From: Damien Broderick (firstname.lastname@example.org)
Date: Thu Feb 07 2002 - 20:36:43 MST
At 07:43 PM 2/7/02 -0700, chesh wrote:
>I bitch about running into constant red lights, do a bit
>of mental acrobatics, and note that every (or very nearly, nothing's
perfect) traffic light is
>green for the rest of the day. Sometimes this has lasted a few days or a
>on my general state of mind.
Since this is the Extropian List and not the Deluded Magical Thinking List,
probably most readers will have blipped over this post with a sigh. But
since it's such a classic but truly dopey New Age claim that people can
change traffic lights by wishing, it might be interesting to prod it a bit.
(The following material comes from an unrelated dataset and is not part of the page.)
-1.867; O -0.690 -1.036 -3.373; H -0.042 -1.105 -4.089; H -0.420 -0.232 -2.843; O 2.683 -2.683 -0.342; H 3.155 -3.332 -0.884; H 1.779 -2.590 -0.732; O -0.303 -4.406 2.629; H 0.005 -5.317 2.746; H 0.517 -3.859 2.583; O 2.366 1.188 2.489; H 3.022 1.894 2.290; H 2.257 0.708 1.618; O -2.419 -1.350 2.938; H -2.633 -0.394 2.896; H -2.932 -1.730 2.191; O 1.804 -2.704 2.255; H 2.260 -2.789 1.387; H 2.391 -2.164 2.844; O 4.167 3.104 1.523; H 3.875 2.860 0.608; H 3.878 4.021 1.644; O 3.210 2.211 -0.885; H 2.716 1.401 -0.571; H 3.886 1.877 -1.494; O 3.196 -1.006 3.877; H 4.163 -1.063 3.832; H 2.965 -0.153 3.425; O -1.358 -3.898 0.122; H -2.188 -3.387 0.263; H -1.019 -4.110 1.024; O -3.391 -2.102 0.459; H -4.266 -2.032 0.051; H -2.862 -1.306 0.153; O -2.574 1.343 2.102; H -2.459 0.879 1.222; H -3.342 1.924 2.004"}, {"species": "[Ni(OH)₂(H₂O)₄]", "spin": "triplet", "spins_tried": ["triplet"], "ωB97M-V_⟨S²⟩": 2.003, "coordination_number": 6, "shape": "octahedral", "opposite_each_other": ["H₂O and H₂O", "H₂O and H₂O", "OH and OH"], "bonds_to_the_centre": [{"donor": "OH", "B3LYP-D4_lengths_Å": [1.985, 2.024], "ωB97M-V_bond_orders": [0.26, 0.23]}, {"donor": "H₂O", "B3LYP-D4_lengths_Å": [2.14, 2.156, 2.16, 2.231], "ωB97M-V_bond_orders": [0.14, 0.14, 0.14, 0.12]}], "ωB97M-V_charges_e": {"Ni": 1.38, "H₂O, on average": 0.05, "OH, on average": -0.79}, "ωB97M-V_spin_on_the_centre": 1.78, "most_positive_proton": {"on": "O", "ωB97M-V_charge_e": 0.428, "B3LYP-D4_bond_length_Å": 0.971}, "ωB97M-V_levels_eV": {"highest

How would the world have to be for this to work? More exactly, how would
traffic light systems have to be?
(We could do a different kind of analysis and ask how it's possible, if
such an effect really occurs, for lights *ever* to change to allow
cross-highway traffic through. Obviously there are always many more people
wishing for the busy stream to have green lights all the way through, and
their magickal wishes should sum to keep the light always switched their
way. But that might not be how magick works; perhaps there's a cosmic bean
counter that maintains a certain even-handedness in the world.)
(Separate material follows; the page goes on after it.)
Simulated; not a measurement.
{"title": "Selective deposition: RuCp₂ [bis(cyclopentadienyl)ruthenium] on a layer of the inhibitor AcOH [acetic acid] on amorphous Si₃N₄ with 4.3 NH₂ and 4.3 NH per nm²", "layer": {"each_molecule_binds_by": "AcOH + NH₂* → C₂H₃O₂* + NH₃", "molecules_in_the_full_cell": 5, "molecules_per_nm2": 4.3, "note": "The layer is taken as given here, whether or not it would form and last at a process's temperature."}, "notation": "A star marks what is bound to the surface, and an inhibitor's group is written as its formula in square brackets.", "series": [{"series": "Selective deposition: RuCp₂ [bis(cyclopentadienyl)ruthenium] on a layer of AcOH [acetic acid] on each surface", "what_changes": "the surface"}, {"series": "Selective deposition: each precursor on a layer of AcOH [acetic acid] on amorphous Si₃N₄ with 4.3 NH₂ and 4.3 NH per nm²", "what_changes": "the precursor"}, {"series": "Selective deposition: RuCp₂ [bis(cyclopentadienyl)ruthenium] on a layer of each inhibitor on amorphous Si₃N₄ with 4.3 NH₂ and 4.3 NH per nm²", "what_changes": "the inhibitor"}], "method": {"slab": "The slab was cut from a glass that learned NEP potentials quenched from the melt, and that r²SCAN+rVV10 relaxed to zero stress. Its lower part is held, and the cut bonds there are capped with H. The learned PET-MAD-S 1.6 annealed both the glass and the slab's top, and r²SCAN+rVV10 then chose among several forms. Learned potentials proposed the layer's packing. For this record DFT relaxed all but the 39 held atoms of the slab's 125 (Si₃₁C₁₀H₃₃N₄₁O₁₀), in a periodic cell of 10.73 by 10.87 Å at 87° (1.16 nm²) that is 27.5 Å high. Those atoms and that height are the full layer's.", "dft": "Plane-wave PAW DFT, with a cutoff of 540 eV (around which the plane waves fade out), the Γ point alone, Gaussian smearing of 0.01 eV and a dipole correction. Each gas is one molecule in a box, at the same cutoff. Structures were converged on r²SCAN+rVV10's own forces, to 0.05 eV/Å, or at worst 0.1, unless a doubt says otherwise, by our optimiser, in which a learned potential only chooses the next point. Each energy is then a single point with a search for lower electronic states, magnetic ones included. The values in HSE06-D3(BJ), optB88-vdW, rev-vdW-DF2 and ωB97M-V are such single points on r²SCAN+rVV10's structures, and not those methods' own minima or saddles.", "search": "The structures were proposed by the potential PET-MAD (PET-MAD-S 1.6, learned from r²SCAN without spin), with D3(BJ) added. For binding, the whole precursor was dropped on the layer from up to 32 starts, and the lowest were briefly annealed with the layer. A reaction's own start counts as bound too, unless the potential's way in to it has a hump that would hinder it. A lower start behind such a hump is noted, or listed as a reaction if it binds by over 1.8 eV. Each search's energies count from the lowest, in DFT, of a few forms of the layer alone, among them any lower one that it had itself made. These reactions were searched, unless a note says otherwise: the sort that is fastest on the clean face and up to two others, at the roomiest places that the layer leaves, and the likeliest of a few sorts of attack on the inhibitor. For each, the precursor was lowered into the layer from up to 32 starts, held with its bonds half made, and annealed. The lowest structures were climbed to saddles, or scanned along those bonds. Where the top was low, the precursor was also drawn back out by stages, to look for a higher point on its way in. DFT then converged the best path's top and its products, but didn't follow the path between them. A saddle has a negative curvature in DFT along the reacting bonds, and may have soft unstable motions besides. Where none was reached, the top is a structure that springs held, without the springs' energy, which can lie above or below the true saddle. Where the way in has a top too, the values are for the one whose free energy at 500 K is estimated to be higher, and each rate takes whichever is higher by its own method and temperature. A second learned potential also annealed some of the best structures, and its structure is used where DFT found that clearly lower. A lower pose or path, or another reaction altogether, may exist.", "states": "All of these are r²SCAN+rVV10's, unless a key names another method. An atom's number is its place in the cell, and a bonded neighbour is any atom within about 1.3 times the sum of the covalent radii, which at a saddle can be a mere contact. Energies count from the surface before the step, with any arriving gas far away. A slab's gap and edges are those of the whole thin slab at its k-points, surface states and underside included, so they aren't the material's own. The dipole is the whole cell's, and is positive where its positive end is on top. The room above a site is the mean distance to the inhibitors' nearest heavy atom from points 1.5, 3 and 4.5 Å above it, each counted up to 6 Å. Positions are those of the precursor and the atoms that hold it, with the vacuum along +z.", "rates": "Rates are by transition-state theory, from each named method's energies on r²SCAN+rVV10's structures, with a value for each temperature. The spread is the range of the methods' logarithms. rev-vdW-DF2 and optB88-vdW are close kin, so their agreement shows little. Gases are ideal, with their translation, rigid rotation, symmetry number and spin. Vibrations from the clean face are r²SCAN+rVV10's harmonic ones for the same state without the inhibitor, so they leave out any entropy that crowding takes. Estimated vibrations come from a rule of ours, which turns a gas's rigid motions into soft vibrations and is fitted to calculated ones, so their prefactors are only typical ones. On 919 calculated states, most of them outside that fit, it misses the free energy's thermal part by 12% on average (about 13-fold in a rate at 280 °C), and by far more with bulky ligands, so it's shifted to match a like calculated state where there is one. Every site is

No, what I'm asking--as I do when my sweet, endlessly gullible
sister-in-law tells me of her inner power over traffic lights--is: how is
the mechanism of traffic lights vulnerable to this magickal power?
Isn't there usually a hardware timer inside the things that switches from
red to green and back at pre-set intervals? (Leave aside manually-tweaked
systems where an operator views a bunch of intersections on screen and
routes around accidents, smooths the flow, etc.)
I don't know the answer, but I assume most traffic lights are just not the
kinds of mechanisms that can be influenced from the outside, except by
pressing a button on the street corner. But of course a *huge* proportion
of pedestrians act is if they believe traffic lights can be coerced or
propitiated by hitting the button repeatedly. That might not be magical
thinking, though, just displaced frustration. I found a woman at a busy
intersection the other day hammering repeatedly at the button, and asked
her politely why she was doing it. `Because I'm frustrated,' she said with
a grin. `Yes, but you don't actually think that it affects the--?' `No, but
it makes me feel better.' `Okay.' It also wears out the mechanism more
rapidly, I suppose. But I suspect that she was smarter than many people; I
really think that many people believe that if you slam the button ten or 20
times the lights will change more quickly.
Any traffic light experts on the list?